Took Little Em out to see the ducks & clear my mind. Sometimes after so much going on, I need to decompress. It's part of my ten day, two day cycle. If I just don't stop I will crash. Everyone is different. This is me. 


On the drive to the ducks, I was listening to NPR and a lady was being interviewed. She said, we can often feel lonely and lost in our own family.  This struck my chord, when I try so hard to embrace my own family members, but I do know of what she speaks.  


I have several family members with mental health issues; dealing with depression & anxiety in many forms, from sensory overload to social anxiety.  Having some of these infirmities myself, from time to time. I can understand how living a full and rich life, people can still feel alone and lost. 


It is a lone-ness, that no one can understand and even if you have personally felt it, you can't imagine the extent of another's struggle. Living in a home where those around me deal with this pain has taught me patience, compassion and long suffering. I love deeply because the extra helps. When I don't understand why my child feels a certain way, or what they feel at all, especially in a moment of a panic attack, I just try and love them more. Keep them present and let them know they are loved. 

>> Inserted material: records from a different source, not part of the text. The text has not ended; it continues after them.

Computed values

DFT-LDA gives BaLa2Ru in R3m (remark: doubtful) an average band velocity magnitude at E_F of 2.578 10⁵ m/s.

HSE predicts that Pb3GeO in Imma (remark: without LO-TO splitting) has a highest-frequency Γ mode without LO–TO splitting of 293 cm-1.

GGA-PBEsol predicts that iridarsenite (IrAs2) in P21/c has a Θ_D (elastic) of 396.0 K.

Experiment gives LiCN (Pnma) a volume of 17.69 Å³/atom (diffraction). GGA-PBEsol predicts that LiCN in Pnma has a mean atomic volume of 17.6 Å^3/atom.

DFT-LDA predicts that InGa3Al4N8 in P3m1 has a computed min. direct gap of 1.510 eV.

WC gives Al5N2As3 in R3m (at 3 GPa) a computed band-gap energy of 0.00 eV.

PET-OMat-S (machine-learned potential) predicts that FeRuCuAl3 in I4/mmm has a G_H of 85.68 GPa, a Young's modulus (Voigt–Reuss–Hill average) of 217.5 GPa, a highest zone-center phonon frequency of the computed cell of 374.9 cm-1, a ΔH_mix relative to Fe2CuAl3 (P4/mmm) and Ru2CuAl3 (P4/mmm) of 16.55 meV atom⁻¹, a VRH Poisson's ratio of 0.269 and a longitudinal wave speed c_L in a polycrystal of 6.482 km s⁻¹.

When ScN (Fm-3m) is measured, the highest zone-centre phonon is 340.7 cm⁻¹ (film, spectroscopic ellipsometry). PET-OMAD-S (machine-learned potential) predicts that ScN in P-6m2 (remark: without LO-TO splitting) has a highest-frequency Γ mode without LO–TO splitting of 308 cm-1.

MN12-SX predicts that Na2HOCl in P21/m has a computed band-gap energy of 5.36 eV.

GGA-PBEsol gives Ti3MoC2N2 in P4mm a DOS within ~0.2 eV of E_F of 0.416 states/eV per atom, a G_H of 200.3 GPa, a Young's modulus (Voigt–Reuss–Hill average) of 493.2 GPa, an elastic tensor component C11 of 562.4 GPa, an elastic tensor component C12 of 227.8 GPa and an elastic tensor component C13 of 132.6 GPa.

rev-vdW-DF2 gives SnPb2ZnSeTe3 in Pm (remark: doubtful) a m_e* of 0.20 m₀.

As measured, SiO2 (quartz, P3121) at ambient pressure has a refractive index of 1.544 (at 589 nm, birefringent). As measured, SiO2 (α-quartz, P3121) at ambient pressure has an exciton binding energy of 0.6 eV (single crystal, approximate, absorption edge minus first exciton peak). HSE06+BSE predicts that silicon(IV) oxide in P21 (at 4 GPa) has a binding energy of the lowest zero-momentum exciton of 1.132 eV and a refractive index n at 589 nm with electron-hole interaction of 1.602.

GGA-PBEsol gives Al2BPAs2 in P3m1 a m_e* of 0.16 m₀.

As measured, TaIr (Pmma) has a volume of 15.47 Å³/atom (diffraction). PBEsol+SOC predicts that L10 TaIr has a mean atomic volume of 15.6 Å^3/atom.

r2SCAN+D3(BJ)-ATM gives CsRb2MgBr5 in Immm an ε(0) of 6.2.

In the lab, VMo2S4 (C2/m) shows a volume of 16.03 Å³/atom (diffraction). MACE-MPA-0 (machine-learned potential) predicts that VMo2S4 in C2/m (remark: not the ground state) has a mean atomic volume of 16.0 Å^3/atom.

I do believe this is more common than most people are willing to talk about. I am not ashamed or embarrassed by my humanness or my families either. Heavenly Father has given me much more than I would have asked for, but he has not given me more than I can handle. This also goes the other way, I have not given Him my all and always and he has blessed my life more than I can imagine. 


We are never alone and I will never leave my families side.